New Report: How To Boost EV Charging Infrastructure

UCLA Law hosts free report release lunch event at noon, with live webcast & keynote by Energy Commissioner Janea Scott

Electric vehicles (EVs) represent one of the most promising clean technologies, in terms of their potential benefits for the electricity grid, local air pollution, and reducing the greenhouse gas emissions that cause climate change. Not to mention they’re fun to drive.

The good news is that as EV prices have dropped by nearly half the last few years, the number of Californians driving them has gone way up, with almost 300,000 EVs now on the state’s roads (up from about 10,000 just five years ago). The batteries in these vehicles can be used to soak up surplus renewable energy, and the use of electricity instead of petroleum as a fuel means significant reductions in air pollution and greenhouse gas emissions.

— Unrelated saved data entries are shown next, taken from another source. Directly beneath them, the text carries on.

Formula  Symmetry  System  Method  Remark  Isotropic ¹¹⁹Sn hyperfine coupling constant A_iso [MHz]  Anisotropic ¹¹⁹Sn hyperfine coupling constant b (A∥ = a + 2b) [MHz]
rutile SnO2  P42/mnm  Mg on Sn's site, charge +1, spin 3/2, about Cs symmetry, nucleus: Sn with 6 O at 2.02 to 2.08 Å, 4.26 Å from the atom with the most spin, mean of 2 alike  PBEsol on HSE06 geometries  a lower, rearranged state exists; the ground state is unsure; not a gapped ground state in this method; the isotropic part lacks core polarization  19.1  -0.15
c-silicon  -  tin–nitrogen complex (Sn_Si–N_Si), charge 0, spin 1/2, about C3v symmetry, nucleus: Sn with 3 Si at 2.54 Å and 1 N at 2.84 Å, part of the defect and with the most spin  DD-PBE0 on HSE06 geometries  the isotropic part lacks core polarization  -1891  -274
Calculated properties

barium silicide BaSi₂ (P6/mmm) by MACE-MPA-0 (machine-learned potential) => volume 25.7 Å³/atom; vs experiment: volume = 26.87 Å³/atom (diffraction)
Sr₅Se₄Te (100) surface (I4/m), 19.9 Å thick layer by HSE06 => surface energy 0.50 J/m2
intermetallic La₆Hf₂Sc (Immm) by MS0 => formation energy 0.15 eV/atom
Co2PtCu2 (Immm), (110) surface, 4.2 Å film by PBEsol => surface energy 1.91 J/m2
CoS₂Cl₂ (001) surface (C2/m), 7.0 Å thick layer by PBEsol => surface energy 0.36 J/m2
silver rhodium bromide Ag₂RhBr₆ (P3̄1m), two-dimensional structure, 2 layers thick by rVV10 => calculated band gap 0.00 eV
CaTaNO2 (I4/mcm), Nb substituting for Ta, 1 in 8 by r2SCAN => lattice constant a 5.460 Å, lattice constant c 8.149 Å, mean distance from the doped site to its 6 nearest neighbours 2.024 Å, change in volume per atom 0.056 %
molybdenum tungsten nickel phosphide Mo₂WNi₃P₃ (Amm2) by r2SCAN => density 9.802 g/cm³, mean distance to the nearest neighbour 2.291 Å, lattice constant a 3.744 Å, lattice constant b 10.02 Å, lattice constant c 5.822 Å, mean distance from W to its 15 nearest neighbours 2.758 Å
Zr2S3 (R-3), Hf substituting for Zr (site 2 of 3), 1 in 16 by r²SCAN+SOC => substitution energy 0.23 eV
pyrite LiO₂ by HISS => density of states within about 0.4 eV of the Fermi level 0.945 states/eV per atom
NpCuPO (P4/nmm), (100) surface, 5.6 Å film by PBEsol => density of states within about 0.2 eV of the Fermi level 1.693 states/eV per atom, spin polarisation near the Fermi level 84.96 %, largest spin moment on one atom 2.819 μB
KC₂N₅H₄O₆ (P1), two-dimensional structure, 2 layers thick by SevenNet-l3i5+D3(BJ) (machine-learned potential) => cleavage energy 0.49 J/m2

But all this progress is threatened by the lack of reliable and accessible charging stations, particularly for the 40 percent of Californians who live in apartments, townhouses, and condominiums without dedicated on-site parking spaces with charging capability (including even just a simple wall outlet).

Researchers estimate that California may need up to 220,000 publicly accessible charging ports by 2020 to meet projected demand, way beyond the roughly 12,000 available today. Hundreds of thousands of additional charging stations may be necessary at those multi-unit dwellings.

Private investment alone won’t be enough to make it happen: the business model for charging stations is currently not strong enough to attract sufficient private capital. Simply put, many charging stations are too expensive to build and operate right now, without dependable near-term revenue to cover costs and produce a profit.

“Plugging Away” Report Releasing Today

To address the challenge, UC Berkeley and UCLA Law convened experts from the EV charging sector in 2016, including automakers, utilities, and charging companies, as well as government officials, academics, and nonprofit advocates.

Based on those discussions, the law schools are today releasing the new report “Plugging Away: How to Boost Electric Vehicle Charging Infrastructure.” It is the eighteenth report from our Climate Change and Business Initiative, generously supported by Bank of America since 2009.

Among a number of detailed solutions, the report recommends:

  • More robust and strategic electric utility investments in charging infrastructure, at least for any new wiring to the charging station, in key locations such as workplaces, multi-unit dwellings, and fast-charge “plazas” to stimulate maximum EV convenience and adoption;
  • Revised commercial electricity rates to encourage charging at the right places and times to best meet grid needs, including options to reduce high demand charges related to peak usage at remote fast-charging sites; and
  • Targeted rebates and grants for office and multi-unit dwelling building owners to install charging stations, as well as expedited permitting to allow more curbside charging.

Free Lunch Event & Webcast at UCLA Law, Noon to 1:30pm

To launch the report, UCLA Law is hosting a free lunch event from noon to 1:30pm today, featuring a keynote by California Energy Commissioner Janea Scott and a panel including:

  • Tyson Eckerle, Governor’s Office of Business and Economic Development (GO-Biz)
  • Terry O’Day, EVgo
  • Dean Taylor, Southern California Edison

For those not in the Los Angeles area or unable to attend in person, the event will be webcast live.

I hope you can tune in or join. With a more robust and reliable charging network, policy makers and businesses can help ‘pave the way’ to more electric vehicle adoption in California and beyond.